Amandoh · 13/11/2007 23:27

Hi there,

I recently had a delicious spinach and mushroom dish in an Indian restaurant. I don't know what it was called as I asked if they had a vegetable side dish without potato and the waiter suggested this.

Anyway... I tried to recreate it myself this evening. I used frozen chopped spinach, chopped mushrooms, a little chopped onion, lots of garlic and some garam masala powder. It was awful and I couldn't eat it. The one I had in the restaurant was quite oily but as I'm dieting I want to avoid to using anything calorific. Is this where I went wrong? Is there any way of making this dish but keeping it low fat?

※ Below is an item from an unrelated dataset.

Computed values

r²SCAN gives Zn$_4$Cu$_6$VTa (space group I4/mmm) (at 10 GPa) a lowest ω$_{opt}$(Γ) (< 0 if imaginary) of 97.34 cm^-1.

Any suggestions greatly appreciated!

OP posts:
shrooms · 13/11/2007 23:55

You are on the right tracks - but garam masal on it's own would not give the flavours needed. Try sauteing the onions and garlic in a little oil (you don't need much - not necessary at all) then adding cumin and corinader seeds, paprika, and some garam masala as well a a small amount of chilli flakes/powder, before adding the mushrooms and finally the spinach leaves. Be quite generous with the salt and pepper. Salt does help and as long as you don't eat too much salt the rest of the day it's fine.
Hope that helps!

Amandoh · 14/11/2007 00:14

Hi Shrooms,

Thank you for your reply. I shall have another attempt at making it later in the week using your suggestions and let you know how I get on. My disaster was cooked in the oven and it was very dry. I'm going to make the next one on the hob. Hopefully that will improve things too.

Thanks again!

OP posts:
SueW · 14/11/2007 00:19

This reply has been withdrawn

This has been withdrawn by MNHQ at OP's request.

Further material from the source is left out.